HyperHelper by Azarona Software is

a shareware hypertext development system

The program created a standalone DOS Binary from text with capabilities for Searching and Hyperlinks, similar to HTML. The only information I could find was an add in February 1992 Edition of PC Magazine.

While the built in browser works well enough, needing to load it in Dosbox makes it a little inconvenient so I wanted to try and extract the text strings from the program, which itself doesn't offer any option to do.

strings is a shell program that can extract text strings from a binary file, but I was only able to find some of the information I was looking for, most of what was found related to HyperHelper itself and not the internal text I was looking for.

So the quick solution I came up with was to make a couple short shell scripts and use xte, gnome-screenshot, Image Magick convert and tesseract.

The first script I wrote used xte to input the keystrokes to scroll through all of the pages in the program and gnome-screenshot to save an image of each page.

#!/bin/bash

screenshots () {
	while true
	do
		x=$((x+1))
		gnome-screenshot -w -B -f ~/Documents/ac94/page$x.png
		xte "keydown Control_L" "key Page_Down" "keyup Control_L" "sleep 1"
	done
}

xte "keydown Alt_L" "key Tab" "keyup Alt_L"

screenshots

To keep things simple the key commands to switch the focus to Dosbox are hardcoded and then the screenshots function contains an infinite loop to go through each page, I stopped the the script manually with ctrl + c to end it. The x counter is used to name the files to keep the pages in order.
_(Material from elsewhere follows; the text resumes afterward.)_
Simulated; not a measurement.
{"formula": "MgAl2Te4", "space_group": "I-4", "property": "lattice thermal conductivity", "of": {"temperature_K": 600}, "method": {"name": "the phonons' Boltzmann equation with three-phonon, four-phonon and isotope scattering, and wave-like tunnelling between branches, on forces from r²SCAN+rVV10", "program": "The DFT code, phono3py 4.13 and FourPhonon 1.3, with our own scripts for the force constants", "known_error": "In our test of r²SCAN near 300 K on 44 crystals that are bonded in three dimensions, it lay typically 13% above single crystals' measured values and 50% above polycrystals', and one in ten was off by a factor of 2."}, "notes": ["The crystal is taken as perfectly ordered, and any mixing of its elements on one kind of site, as in a solid solution, would usually lower the conductivity, and greatly if their masses differ widely.", "The conductivity is a mean over directions, for the perfect lattice as it is at 0 K, whether or not that survives to this temperature.", "The force constants were fitted to the forces in 206 randomly displaced supercells, with Born charges found by perturbation theory with r²SCAN.", "The strongest bonds set the cubic forces' share, which says little of a loosely held atom.", "The carriers' medians are weighted by the heat that each mode carries, and that of the free path needn't be the product of the other two. These medians follow whichever modes still carry the heat, so more scattering can raise them.", "Branches are counted from the lowest at each wavevector.", "The phonons' mesh has 1,694 wavevectors, and a listed mode's share of the heat is that of all its equivalent wavevectors together. The modes nearest Γ also stand for the longer waves that the mesh misses, so their shares, and those of the lowest frequencies, depend on the mesh. The four-phonon rates are sampled at random, so the lifetime and share of a mode that is scattered mostly that way can be far off.", "Tunnelling between branches is in the conductivity, and is left out of the shares of the heat and of the medians.", "Wavevectors q are in the reciprocal axes of the conventional cell.", "The values leave out spin–orbit coupling.", "The remaining notes are on the crystal's structure and ground state.", "The gap in r²SCAN+rVV10 is typically 20 to 30% too narrow, by our tests.", "With spin–orbit coupling a gap in r²SCAN+rVV10 is usually too narrow, so it needn't be nearer the real one than the gap without."], "caution": "The crystal's structure or ground state is in some doubt; see the notes after the results.", "values": {"conductivity_W_per_m_K": 2.4, "conductivity_by_axis_W_per_m_K": {"a": 2.2, "b": 2.2, "c": 2.8}, "isotopically_pure_conductivity_W_per_m_K": 2.4, "conductivity_in_100_nm_grains_W_per_m_K": 1.7, "conductivity_by_axis_within_one_100_nm_grain_W_per_m_K": {"a": 1.5, "b": 1.5, "c": 2.0}, "frequency_below_which_heat_is_carried_in_100_nm_grains_cm-1": {"50%": 40, "90%": 83}, "percent_of_heat_by_the_lowest_three_branches_in_100_nm_grains": 68, "lattice_thermal_diffusivity_mm2_per_s": 1.9, "isochoric_heat_capacity_MJ_per_m3_K": 1.26, "heat_carriers": {"median_free_path_nm": 35, "median_speed_km_per_s": 1.8, "median_lifetime_ps": 17, "percent_of_heat_capacity_that_carries_half_the_heat": 1.6}, "frequency_below_which_heat_is_carried_cm-1": {"50%": 34, "90%": 79}, "percent_of_heat_by_frequency_cm-1": {"0 to 10": 6, "10 to 20": 16, "20 to 30": 19, "30 to 40": 22, "40 to 50": 10, "50 to 60": 5, "60 to 70": 5, "70 to 80": 8, "80 to 90": 4, "90 to 100": 1, "over 100": 4}, "percent_of_heat_by_branch": {"1": 31, "2": 26, "3": 19, "4": 2, "5": 2, "6": 4, "7 to 21": 15}, "modes_that_carry_the_most_heat": [{"branch": 1, "at": "q = (1/11, 0, 0)", "equivalent_wavevectors": 4, "frequency_cm-1": 10, "speed_km_per_s": 2.0, "lifetime_ps": 150, "percent_of_heat": 2.4}, {"branch": 3, "at": "q = (1/11, 0, 1/7)", "equivalent_wavevectors": 8, "frequency_cm-1": 24, "speed_km_per_s": 3.6, "lifetime_ps": 31, "percent_of_heat": 2.4}, {"branch": 3, "at": "q = (1/11, 0, 0)", "equivalent_wavevectors": 4, "frequency_cm-1": 16, "speed_km_per_s": 3.1, "lifetime_ps": 58, "percent_of_heat": 2.2}, {"branch": 2, "at": "q = (1/11, 0, 1/7)", "equivalent_wavevectors": 8, "frequency_cm-1": 15, "speed_km_per_s": 2.3, "lifetime_ps": 58, "percent_of_heat": 1.9}, {"branch": 2, "at": "q = (1/11, 0, 0)", "equivalent_wavevectors": 4, "frequency_cm-1": 12, "speed_km_per_s": 2.4, "lifetime_ps": 89, "percent_of_heat": 1.9}, {"branch": 1, "at": "q = (1/11, 0, 1/7)", "equivalent_wavevectors": 8, "frequency_cm-1": 9, "speed_km_per_s": 1.6, "lifetime_ps": 120, "percent_of_heat": 1.7}, {"branch": 1, "at": "q = (1/11, 1/11, 1/7)", "equivalent_wavevectors": 8, "frequency_cm-1": 14, "speed_km_per_s": 2.1, "lifetime_ps": 73, "percent_of_heat": 1.7}, {"branch": 3, "at": "q = (0, 0, 1/7)", "equivalent_wavevectors": 2, "frequency_cm-1": 13, "speed_km_per_s": 3.3, "lifetime_ps": 95, "percent_of_heat": 1.5}], "heat_capacity_weighted_anharmonic_linewidth_percent_of_frequency": 2.0, "that_linewidth_without_four_phonon_scattering_percent": 0.9, "cubic_forces_at_classical_thermal_displacements_percent_of_harmonic": 26, "four_phonon_percent_of_heat_carrying_phonons_scattering": 16, "tunnelling_percent_of_conductivity": 3}, "structure": {"cell": {"a": 6.194, "c": 11.756}, "sites": [["Mg", "2a", 0, 0, 0], ["Al", "2b", 0, 0, 0.5], ["Al", "2c", 0, 0.5, 0.25], ["Te", "8g", 0.23, 0.2462, 0.6359]], "relaxed_in": "r²SCAN+rVV10", "starting_structure": "a calculated one, made by putting other elements into a structure from the Materials Project or the Crystallography Open Database and relaxing it with the learned potential PET-OMat"}, "ground_state": {"method": "r²SCAN+rVV10", "program": "dft", "energy_above_hull_meV_per_atom": 0, "magnetic_order": "none"}, "notes_on_the_results": {"notes": ["The conductivity would be 22% higher without four-phonon scattering, and 2% lower in the relaxation-time approximation.", "Our own correction for the longest sound waves, which phono3py's mesh samples poorly, gives 8% of the conductivity.", "The grains' walls are taken to scatter every phonon. The conductivity in grains includes 0.08 W/(m K) of tunnelling, which was calculated again with the walls' scattering added to the modes' widths. The values by axis within one grain include tunnelling.", "Tunnelling isn't calculated again for the mean values without four-phonon scattering and with one isotope of each element, but is held at 0.08 W/(m K).", "By the fitted force constants, the lowest optical mode at Γ is 61 cm⁻¹, with 91% of its kinetic energy on Te; and the lowest mode of the waves that double the cell, at q = (1/2, 1/2, 0), is 39 cm⁻¹, with 85% of its kinetic energy on Te. Under 40 cm⁻¹ the fit can be off by tens of cm⁻¹, and can hide a weak instability. A mode can be low because its atoms are heavy, so these shares needn't show which atom is held most loosely.", "A separate calculation of its harmonic spectrum, by frozen waves, found no imaginary mode at its own wavevectors.", "The remaining notes are on the crystal's structure and ground state.", "Learned potentials relaxed some other structures of this formula and put them higher, and DFT didn't calculate them, so one may still be lower."]}, "run_times": {"this_property": ["Drawing of randomly displaced supercells: 1 s on 4 vCPUs (AMD EPYC).", "r²SCAN+rVV10 single point, 156 runs: from 6 s (35 atoms, 6 k-points) to 19 s (35 atoms, 12 k-points) on 16 vCPUs (AMD EPYC), summing to 29 min.", "r²SCAN+rVV10 single point, 54 runs (21 atoms): from 15 s (9 k-points) to 24 s (12 k-points) on 4 vCPUs (AMD EPYC), summing to 16 min.", "r²SCAN DFPT permittivity and Born charges with their ground state (7 atoms, 75 k-points, further k-points of its own for the field's response): 19 s on 16 vCPUs (AMD EPYC).", "phono3py and FourPhonon, phonon Boltzmann transport with three-phonon scattering and randomly sampled four-phonon processes, after a fit of force constants to given forces (7 atoms, 1,694 three-phonon q-points): 4.5 min on 16 vCPUs (AMD EPYC).", "Together these used 10 vCPU-hours."]}}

0.0024], ["Ga", 0.1635, 0.8346, 0.0005], ["Ga", 0.996, 0.9967, 0.9971], ["Ga", 0.1699, 0.3302, 0.0001], ["Ga", 0.333, 0.6698, 0.0008], ["Ga", 0.3311, 0.1665, 0.0002], ["Ga", 0.4977, 0.4974, 0.0009], ["Ga", 0.6627, 0.8299, 0.0007], ["Ga", 0.4971, 0.0077, 0.0007], ["Ga", 0.6655, 0.3328, 0.0032], ["Ga", 0.8356, 0.6632, 0.0025], ["Ga", 0.8275, 0.1613, 0.9982], ["N", 0.1671, 0.6676, 0.0147], ["N", 0.3292, 0.0, 0.0142], ["N", 0.1625, 0.1606, 0.0139], ["N", 0.3338, 0.5031, 0.0137], ["N", 0.4993, 0.8384, 0.0131], ["N", 0.4984, 0.3332, 0.015], ["N", 0.6665, 0.6641, 0.014], ["N", 0.8296, 0.9968, 0.0129], ["N", 0.6682, 0.1673, 0.0149], ["N", 0.8355, 0.4977, 0.0154], ["N", 0.997, 0.8332, 0.014], ["N", 0.9988, 0.3278, 0.0124], ["Ga", 0.1671, 0.6673, 0.0566], ["Ga", 0.3328, 0.0002, 0.0563], ["Ga", 0.1658, 0.165, 0.0558], ["Ga", 0.3333, 0.5003, 0.0562], ["Ga", 0.5002, 0.8344, 0.056], ["Ga", 0.4993, 0.3331, 0.0568], ["Ga", 0.6665, 0.6663, 0.0564], ["Ga", 0.8338, 0.9999, 0.0554], ["Ga", 0.6676, 0.1664, 0.0566], ["Ga", 0.8337, 0.4998, 0.0572], ["Ga", 0.0001, 0.8345, 0.0561], ["Ga", 0.9996, 0.3316, 0.0556], ["N", 0.0, 0.5, 0.07], ["N", 0.1667, 0.8333, 0.07], ["N", 0.0, 0.0, 0.07], ["N", 0.1667, 0.3333, 0.07], ["N", 0.3333, 0.6667, 0.07], ["N", 0.3333, 0.1667, 0.07], ["N", 0.5, 0.5, 0.07], ["N", 0.6667, 0.8333, 0.07], ["N", 0.5, 0.0, 0.07], ["N", 0.6667, 0.3333, 0.07], ["N", 0.8333, 0.6667, 0.07], ["N", 0.8333, 0.1667, 0.07], ["Ga", 0.0, 0.5, 0.1123], ["Ga", 0.1667, 0.8333, 0.1123], ["Ga", 0.0, 0.0, 0.1123], ["Ga", 0.1667, 0.3333, 0.1123], ["Ga", 0.3333, 0.6667, 0.1123], ["Ga", 0.3333, 0.1667, 0.1123], ["Ga", 0.5, 0.5, 0.1123], ["Ga", 0.6667, 0.8333, 0.1123], ["Ga", 0.5, 0.0, 0.1123], ["Ga", 0.6667, 0.3333, 0.1123], ["Ga", 0.8333, 0.6667, 0.1123], ["Ga", 0.8333, 0.1667, 0.1123], ["N", 0.1667, 0.6667, 0.1261], ["N", 0.3333, 1.0, 0.1261], ["N", 0.1667, 0.1667, 0.1261], ["N", 0.3333, 0.5, 0.1261], ["N", 0.5, 0.8333, 0.1261], ["N", 0.5, 0.3333, 0.1261], ["N", 0.6667, 0.6667, 0.1261], ["N", 0.8333, 1.0, 0.1261], ["N", 0.6667, 0.1667, 0.1261], ["N", 0.8333, 0.5, 0.1261], ["N", 0.0, 0.8333, 0.1261], ["N", 1.0, 0.3333, 0.1261], ["Ga", 0.1667, 0.6667, 0.1684], ["Ga", 0.3333, 1.0, 0.1684], ["Ga", 0.1667, 0.1667, 0.1684], ["Ga", 0.3333, 0.5, 0.1684], ["Ga", 0.5, 0.8333, 0.1684], ["Ga", 0.5, 0.3333, 0.1684], ["Ga", 0.6667, 0.6667, 0.1684], ["Ga", 0.8333, 1.0, 0.1684], ["Ga", 0.6667, 0.1667, 0.1684], ["Ga", 0.8333, 0.5, 0.1684], ["Ga", 0.0, 0.8333, 0.1684], ["Ga", 1.0, 0.3333, 0.1684], ["N", 0.0, 0.5, 0.1822], ["N", 0.1667, 0.8333, 0.1822], ["N", 0.0, 0.0, 0.1822], ["N", 0.1667, 0.3333, 0.1822], ["N", 0.3333, 0.6667, 0.1822], ["N", 0.3333, 0.1667, 0.1822], ["N", 0.5, 0.5, 0.1822], ["N", 0.6667, 0.8333, 0.1822], ["N", 0.5, 0.0, 0.1822], ["N", 0.6667, 0.3333, 0.1822], ["N", 0.8333, 0.6667, 0.1822], ["N", 0.8333, 0.1667, 0.1822], ["Ga", 0.0, 0.5, 0.2245], ["Ga", 0.1667, 0.8333, 0.2245], ["Ga", 0.0, 0.0,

The next script, uses convert to create new enlarged grey scale tiff formatted images, from the the png images gnome-screenshot produced.

#!/bin/bash

for ((x=1;x<379;x++))
do
	convert -resize 500% ~/Documents/ac94/images/page$x.png -type Grayscale ~/Documents/ac94/images/page$x.tiff
	tesseract ~/Documents/ac94/images/page$x.tiff ~/Documents/ac94/text$x
done

This script uses another simple loop with a counter that stops at 379, the number of pages in the program.

After convert creates the new image file it is run through tesseract to create a text file.

The last script I wrote was just to combine all of the individual text files, one for each page, into a complete document.

#!/bin/bash

for ((x=1;x<379;x++))
do
	cat ~/Documents/ac94/text$x.txt >> ~/Documents/ac94/master.txt
done

Again another loop with a counter set to the maximun number of pages, this script just uses cat to read each file and append it all into a single file, master.txt

Afterwords I used the Spell Checker in Libre Office to clean up the text file. Overall the majority of the text made it through with some formatting issues. Finding most of the errors was relatively easy with Spell Checker, which was kind of interesting to see how too separate tools handled a similar task.

Overall it wasn't the most elegant solution but got the job done in a relatively timely fashion and saved the data from an old outdated format.